Re: [PATCH] cpu-topology: warn if NUMA configurations conflicts with lower layer

From: Valentin Schneider
Date: Sat Jan 11 2020 - 15:57:04 EST


On 09/01/2020 12:58, Zengtao (B) wrote:
>> IIUC, the problem is that virt can set up a broken topology in some
>> cases where MPIDR doesn't line up correctly with the defined NUMA
>> nodes.
>>
>> We could argue that it is a qemu/virt problem, but it would be nice if
>> we could at least detect it. The proposed patch isn't really the right
>> solution as it warns on some valid topologies as Sudeep already pointed
>> out.
>>
>> It sounds more like we need a mask subset check in the sched_domain
>> building code, if there isn't already one?
>
> Currently no, it's a bit complex to do the check in the sched_domain building code,
> I need to take a think of that.
> Suggestion welcomed.
>

Doing a search on the sched_domain spans themselves should look something like
the completely untested:

---8<---
diff --git a/kernel/sched/topology.c b/kernel/sched/topology.c
index 6ec1e595b1d4..96128d12ec23 100644
--- a/kernel/sched/topology.c
+++ b/kernel/sched/topology.c
@@ -1879,6 +1879,43 @@ static struct sched_domain *build_sched_domain(struct sched_domain_topology_leve
return sd;
}

+/* Ensure topology masks are sane; non-NUMA spans shouldn't overlap */
+static int validate_topology_spans(const struct cpumask *cpu_map)
+{
+ struct sched_domain_topology_level *tl;
+ int i, j;
+
+ for_each_sd_topology(tl) {
+ /* NUMA levels are allowed to overlap */
+ if (tl->flags & SDTL_OVERLAP)
+ break;
+
+ /*
+ * Non-NUMA levels cannot partially overlap - they must be
+ * either equal or wholly disjoint.
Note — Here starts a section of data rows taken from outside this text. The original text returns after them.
Task: estimate the GGA-PBEsol result for delafossite PdCoO2 (R-3m, No. 166).
Answer: lattice constant a 2.813 Å, lattice constant c 17.63 Å, density 8.133 g/cm³, mean distance to the nearest neighbour 1.909 Å and shortest distance between two atoms 1.885 Å
In the lab, it shows a = 2.83, c = 17.743 Å (delafossite).

Q: What does GGA-PBEsol give for Ti2AlC MAX phase?
A: The density of states within about 0.4 eV of the Fermi level is 0.394 states/eV per atom.

Q: What does r2SCAN meta-GGA give for S substituting for C in rock-salt HfC (Fm-3m) (1 in 27)?
A: The lattice constant a is 4.662 Å, the mean distance from the doped site to its 6 nearest neighbours is 2.471 Å and the change in volume per atom is 1.411 %.

Q: What does GGA-PBE give for lead-site indium in orthorhombic lead titanate (Cmm2, No. 35) (doped with 16.7% indium and biaxially strained by +1% in the (110) plane) (remark: doubtful)?
A: The largest spin moment on one atom is 0.387 μB.

Task: estimate the GGA-PBE result for NbAs2 (C2/m).
Answer: density of states within about 0.2 eV of the Fermi level 0.097 states/eV per atom

Q: What does revPBE give for the (101) surface of CsMn2P2 (I4/mmm) (7.3 Å film)?
A: The density of states within about 0.2 eV of the Fermi level is 0.415 states/eV per atom, the spin polarisation near the Fermi level is -49.42 % and the largest spin moment on one atom is 3.119 μB.

Q: What does r2SCAN meta-GGA give for tetragonal ordered Hf0.5Zr2.5SiO8 (I-4m2, No. 119)?
A: The density is 6.205 g/cm³, the mean distance to the nearest neighbour is 1.898 Å, the lattice constant a is 7.107 Å, the lattice constant c is 10.03 Å, the mean distance from Zr to its 4 nearest neighbours is 2.069 Å and the mean distance from Hf to its 4 nearest neighbours is 2.048 Å.

Q: What does GGA-PBEsol give for Ta3Hf3Sb2 (Pmm2)?
A: The density of states within about 0.4 eV of the Fermi level is 1.012 states/eV per atom.

Q: What does MS2 give for neutral antisite mercury on the aluminum sublattice in tetragonal HgAl2Se4 (I41/amd, No. 141) (28 atoms per supercell) (remark: doubtful: the moment doesn't fit the electron count, so bands are partly filled on this k-mesh)?
A: The net spin moment of the cell is 0.564 μB and the largest spin moment on one atom is 0.078 μB.

Q: What does mBJ give for magnesium-site sodium (12-fold site) in monoclinic Mg3Al2N4 (C2/c, No. 15) (x_Na = 8.33%) (remark: doubtful)?
A: The net spin moment of the cell is 1 μB.

Q: What does GGA-PBE give for NaLiTaNbO6 (R3) (remark: doubtful)?
A: The electron effective mass is 3.04 m_e.

Task: estimate the r2SCAN+rVV10 result for Se substituting for Te in Mo2S3Te (P3m1) (1 in 4) (remark: doubtful: it includes the strain energy of another functional's geometry).
Answer: substitution energy -1.04 eV

Q: What does SevenNet-0 (machine-learned potential) give for tetragonal LaSi2NbO8 (I-4m2, No. 119)?
A: The formation energy is -2.78 eV/atom.

Task: estimate the GGA-PBEsol result for tetragonal Ti2TaWN2 (P4mm, No. 99).
Answer: bulk modulus 239 GPa

Q: What does PET-OMAD-S (machine-learned potential) give for a neutral Zr vacancy in rock-salt ZrN (Fm-3m) (54-atom cell, N-rich)?
A: The formation energy is -0.53 eV.

Q: What does rev-vdW-DF2 give for a sheet of 3R-MoSe2 (R3m) (3 layers) (remark: doubtful)?
A: The electron affinity is 4.07 eV.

LDA gives Ga₂PSb (space group R3̄m) a ΔEf of 0.0 eV atom⁻¹.
PBE gives LaAlO₃ (space group P6̄m2) a ΔEf of -2.6 eV atom⁻¹. Experimentally, La2Al2O6 (R-3c) has a formation enthalpy of -3588 kJ/mol (298 K).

Otherwise we can end up
+ * breaking the sched_group lists - i.e. a later get_group()
+ * pass breaks the linking done for an earlier span.
+ */
+ for_each_cpu(i, cpu_map) {
+ for_each_cpu(j, cpu_map) {
+ if (i == j)
+ continue;
+ /*
+ * We should 'and' all those masks with 'cpu_map'
+ * to exactly match the topology we're about to
+ * build, but that can only remove CPUs, which
+ * only lessens our ability to detect overlaps
+ */
+ if (!cpumask_equal(tl->mask(i), tl->mask(j)) &&
+ cpumask_intersects(tl->mask(i), tl->mask(j)))
+ return -1;
+ }
+ }
+ }
+
+ return 0;
+}
+
/*
* Find the sched_domain_topology_level where all CPU capacities are visible
* for all CPUs.
@@ -1953,7 +1990,8 @@ build_sched_domains(const struct cpumask *cpu_map, struct sched_domain_attr *att
struct sched_domain_topology_level *tl_asym;
bool has_asym = false;

- if (WARN_ON(cpumask_empty(cpu_map)))
+ if (WARN_ON(cpumask_empty(cpu_map)) ||
+ WARN_ON(validate_topology_spans(cpu_map)))
goto error;

alloc_state = __visit_domain_allocation_hell(&d, cpu_map);
--->8---

Alternatively the assertion on the sched_group linking I suggested earlier
in the thread should suffice, since this should trigger whenever we have
overlapping non-NUMA sched domains.

Since you have a setup where you can reproduce the issue, could please give
either (ideally both!) a try? Thanks.

> Thanks
> Zengtao
>
>>
>> Morten